Wells to Fine: Taste and intelligence?
The marketing, I mean. Obviously the content is…I guess I should read some reviews, shouldn’t I? Thanks to Jack Morrissey for passing this along.
Today begins a weekend battle between the widely despised Bride Wars (12% positive on Rotten Tomatoes, a zero rating from the creme de la creme), which is expected to do well anyway because (a) it’s a wedding comedy with Kate Hudson and Anne Hathaway and (b) there are many millions of under-30 women out there with zero taste in film, and Clint Eastwood‘s well-reviewed, very fine Gran Torino, which is tracking very well among the over-35s.

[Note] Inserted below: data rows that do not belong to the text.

Computed values

unsupported 8-cation-layer (011) slab cleaved from ferroelectric o-HfO2 (Pca21), polar axis c, with 3 HCl taken up on each face per 37 Å² cell by r²SCAN on r²SCAN+rVV10 geometries (remark: not checked against measurements; includes the effect of the field from its faces' net charge; it may have no barrier to the lower form; only metastable) -> surface excess energy per unit area relative to the parent crystal and gaseous HCl at 0 K, averaged over both sides 0.074 J m-2, ΔE vs. bulk m-phase (P21/c) and free HCl at 0 K 83.3 meV per cation
one Li atom on free-standing monolayer graphene with a pore from four removed atoms (one C and its three nearest neighbours) edged by 6 atoms each bearing one H by rev-vdW-DF2 on r²SCAN+rVV10 geometries (remark: the same calculation in r2SCAN+rVV10 missed its lab check) -> maximum binding energy over all sites, relative to the free atom (positive = bound) 1.99 eV, transition-state energy relative to the isolated atom, for passage through the sheet -1.40 eV, energy change from an adatom on the pristine sheet to the most stable site -0.68 eV, relative energy of the pass-through transition state (zero: adatom on pristine sheet) -0.09 eV
gas-phase dissociative ionization e⁻ + SnH3(OMe) → SnH3⁺ + OCH3 + 2 e⁻ by PBE0-D3(BJ)//ωB97X-D3(BJ) (remark: not checked against measurements) -> Eth (thermochemical, 0 K) 10.69 eV
gas-phase silylation Mo(CH2CHCH2)Cp(CO)2 + SiH4 → Mo(CH2CHCH2)(SiH3)(CO)2 + CpH by transition-state theory with Eckart tunneling on ωB97M-V//ωB97X-D3(BJ) (remark: not checked against measurements) -> base-10 logarithm of the high-pressure-limit probability of reaction per collision at 100 °C -37.5, base-10 logarithm of the high-pressure-limit probability of reaction per collision at 200 °C -30.4, base-10 logarithm of the high-pressure-limit probability of reaction per collision at 300 °C -25.7, base-10 logarithm of the high-pressure-limit probability of reaction per collision at 400 °C -22.4
dimerized Si(100) slab (2×1 reconstruction, one terminal H per dimer atom), band of the N-C stretch of CH3 bonded to N (mixed with the C-C stretch of CH3 bonded to C; 2 modes per cell) at the reacting site after the step Si-H* + Hf(NEtMe)4 → Si-Hf(NEtMe)3* + HNEtMe, 1.2 nm² cell by r²SCAN+rVV10 (remark: the product may have lower forms) -> ω_harm (intensity-weighted mean) 984 cm^-1
diamond-cubic Ge [Fd-3m], K migration by the interstitial mechanism, path: the lowest for long-range travel, charge +1 by HSE (remark: the same calculation in r2SCAN missed its lab check) -> activation volume for migration (positive when the barrier increases with pressure) 4.6 Å^3, slope of migration energy vs. tensile biaxial strain in the (001) plane -27 meV/%, minimum strain derivative of the migration barrier over orientations, uniaxial stress along [110] (tensile strain positive) -74 meV/%, highest change in migration barrier per unit tensile strain over all orientations, uniaxial stress along [110] 47 meV/%
the gas-phase silylation WO2Cl2 + Si2H6 → WO2(SiH3)Cl + SiH3Cl by CCSD(T)//ωB97X-D3(BJ) (remark: not checked against measurements) -> ΔrH(298 K) 25.2 kJ mol⁻¹
InGaZnO4 (amorphous, low density, 5.53 g/cm³), O atom (neighbours Ga at 1.85 Å (which has 4 O), Zn at 1.87 Å (3 O), Ga at 2.13 Å (5 O), In at 2.28 Å (6 O)), defect-free, quenched sample 3, 1 eV broadening, energy scale calibrated to ZnO's measured peak by LAK with a full core hole on r²SCAN geometries (remark: such values missed their lab check; a learned potential made the glass) -> O K-edge absorption onset at a cross section of 0.25 Mb 532.63 eV, normalized first moment of the O K-edge XAS spectrum over 528–548 eV 538.78 eV, O K-edge NEXAFS peak position (1st of 2) 534.4 eV, photon energy of O K-edge absorption peak 2 of 2 538.7 eV
amorphous Al2O3 with 7.2 OH per nm², C atom (bonded to 3 H and B; C-B 1.61 Å) of intact adsorbed BMe3, coverage 0.90 per nm² by PBEsol ΔSCF on r²SCAN+rVV10 geometries (remark: its lab check passed, but had no case like this; one small patch, and a learned potential made the glass; the surface is metastable, as it has a lower form) -> carbon 1s ionisation energy referred to the adsorbate-free surface's vacuum level after calibration against a single measured line 288.16 eV
As2Se3 [C2/m], interstitial Ti by HSE (remark: a lower state may be missing; the guest may have taken a host atom's site; this method missed its lab check on levels) -> zero-phonon line for hole capture in charge state +2 0.60 eV
one Mo atom on suspended graphene with a C mono-vacancy under 6% tensile biaxial strain by rev-vdW-DF2 on r²SCAN+rVV10 geometries (remark: not checked against measurements; leaving the opening costs more) -> through-plane migration barrier across the sheet from the landing site 1.82 eV
Ge vacancy near the heterointerface of Si0.75Ge0.25 coherently grown on Si(001), 7.6 Å into the Si0.75Ge0.25 from interface 1, at a site bonded to 2 Ge + 2 Si by HISS (remark: one site in one model; the same calculation in HSE06 missed its lab check) -> spacing of the (q/q−1) and (q+1/q) charge transition levels, U_eff = ε(q/q−1) − ε(q+1/q), at q = +1 0.20 eV, spacing of the (q/q−1) and (q+1/q) charge transition levels, U_eff = ε(q/q−1) − ε(q+1/q), at q = 0 0.50 eV
amorphous In-Zn-O with In:Zn = 1:3, Zn atom (neighbours O at 1.89, 1.92, 2.05 and 2.32 Å; nearest metal Zn at 2.83 Å; 2.7 Å from the defect) at an O vacancy (charge +2; the missing O was bonded to 1 In and 3 Zn; nearest metals Zn at 1.9 Å, In at 2.6 Å, Zn at 2.7 Å, Zn at 2.7 Å and Zn at 3.1 Å) by r²SCAN (remark: not checked against measurements; a learned potential made the glass; without the cell's charged background, about 0.2 eV higher per unit of positive charge; with the core hole its sign may differ) -> initial-state ΔBE(Zn 1s) vs. the Zn mean in the defect-free film 0.01 eV, initial-state chemical shift of the Zn 1s XPS binding energy from the same atom's defect-free value 0.79 eV
a single P adatom on Cu(100) by r²SCAN+rVV10 -> adatom–Cu bond length (shortest) at the most stable site 2.23 Å, height above the topmost atom of the clean surface at the most stable adsorption site 1.31 Å, net Bader charge at the lowest-energy adsorption site -0.43 e, abs(ms) of the adatom from Hirshfeld partitioning, lowest-energy adsorption site 0.00 Bohr magnetons
reaction SiN* → N* + Si* on Ru/Si-terminated CsCl-type RuSi(110) by RPBE//rev-vdW-DF2 (remark: the saddle has no imaginary mode on a rigid slab) -> barrier height from the adsorbed reactant to the transition state 1.16 eV
wurtzite aluminum nitride [No. 186], H in an interstitial position (H_i), charge -1, no free-carrier scattering, 1e20 defects/cm³, averaged over directions by PBEsol (partly with r²SCAN force constants) + T-matrix and Boltzmann transport (remark: the same calculation in r2SCAN missed its lab check on dopants that give free carriers; the defect's scattering is probably a little low) -> κL at 200 K 414 W m-1 K-1, κL at 400 K 168 W m-1 K-1, κL at 600 K 106 W m-1 K-1
α-cristobalite SiO2(101) with 4.9 F per nm², recoil ejection of O from the surface, kick along the outward normal to the O atom, which has 2 O-Si bonds to the surface and lies 1.42 Å below the highest atom, 1.63 nm² cell at 0 K by r²SCAN (remark: on a coarse k-mesh that may miss the band edges) -> calculated slab Eg before the momentum kick 7.09 eV
fourth intermediate in the aqueous cleavage of the Si-N bond of SiF3-NHSiH3 (a cluster model of silicon nitride) by NH2OH (by its O), 3 further explicit waters, etchant at 1 mol/L, associative path; at this point: adduct by ωB97M-V/SMD//B3LYP-D4 -> Wiberg bond order between the central Si and the leaving N 0.43, net atomic charge of the silicon centre from intrinsic atomic orbitals 1.93 e, net atomic charge of the leaving N from IAO population analysis -0.94 e
reaction Ni(tmeda)Cl2* → Ni(CH3N(CH3)CH2CHN(CH3)CH3)Cl2* + H* on Al/Ni-terminated NiAl(110) precovered with 12.2 Al per nm², 1.64 nm² cell, tmeda: tetramethylethylenediamine by harmonic transition-state theory on optB88-vdW//rev-vdW-DF2 (remark: the same calculation in rev-vdW-DF2 missed its lab check on clean surfaces' barriers; an adsorbed state may be short-lived; it may split as it lands; the surface itself rearranges; only an estimate, as no saddle converged; may be too fast, as any rise to the separated fragments isn't counted) -> log10 of the forward rate constant in s⁻¹ at 200 °C 5.3, log10 of the forward rate constant in s⁻¹ at 300 °C 6.8, log10 of the forward rate constant in s⁻¹ at 400 °C 7.9
Ne + S system (two neutral atoms in free space), lowest electronic state found, positive if the S end is positive by scalar-relativistic r²SCAN -> permanent dipole moment (PDM) at R = 2.4 Å -0.44 D, permanent dipole moment (PDM) at R = 2.6 Å -0.26 D, permanent dipole moment (PDM) at R = 2.8 Å -0.15 D
the reaction RuOF4(g) + 1/2 CH3CH(CH3)OH(g) → Ru(s) + 3/2 CF2O(g) + 3/2 H2(g) + HF(g) by RPBE//rev-vdW-DF2 (remark: this method missed its lab check, putting depositions too far uphill) -> ΔE_rxn (electronic) -1.39 eV, thermodynamic driving force as ΔG of reaction at 200 °C, each gas at 1 bar -3.25 eV, thermodynamic driving force as ΔG of reaction at 300 °C, each gas at 1 bar -3.57 eV, thermodynamic driving force as ΔG of reaction at 400 °C, each gas at 1 bar -3.89 eV
Sn-doped 4H-SiC (P6₃mc, 1.0×10²¹ cm⁻³, 2.08% of Si sites substituted), periodic array of neutral dopants, site beside 4 C (hexagonal), at the undoped r2SCAN lattice, site symmetry 3m, no spin-orbit coupling by LAK on r²SCAN geometries (remark: not checked against measurements; another form is close in energy, and other methods may prefer it) -> EV(doped) − EV(undoped) with the host cores aligned 0.007 eV, valence-band-edge spectral weight after doping 97 %, Sn contribution to the valence band maximum 1.7 %, doping-induced conduction band edge shift (aligned at the host cores) 0.008 eV, unfolded spectral weight of the conduction band minimum 98 %, CBM weight on Sn 2.1 %
dissociative (e,2e) ionization of gas-phase Ru(C2H4)(CO)4 to C2H4⁺ and neutral Ru(CO)4 by ωB97M-V//ωB97X-D3(BJ) (remark: not checked against measurements) -> Eth (thermochemical, 0 K) 11.48 eV
Mo(110)-(2×1) with 0.5 ML of O in threefold hollow sites, surface Mo atom (bonded to 2 O and 10 Mo, and to O of the adsorbate; 1.1 Å below the adsorbate-free surface's top heavy atom) beside intact adsorbed MeCHO, coverage 0.89 per nm² by r²SCAN on r²SCAN+rVV10 geometries -> Bader atomic charge q(Mo) in the electronic ground state 0.83 e, Bader charge of Mo with the core hole (hole charge included) 0.36 e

Bride Wars will win, of course, but Gran Torino, many are saying, will play better over the long haul. It will ultimately end up with over $100 million , and of course it has the respect and allegiance of the Movie Gods. Bride Wars arrives at theatres already damned — excommunicate and anathema — and has absolutely nothing to look forward to, beyond the mere earning of money. Hudson is the definitive fallen angel of youngish movie actress — a woman who managed to kill all respect for herself by starring in a long series of tedious, close to unwatchable films.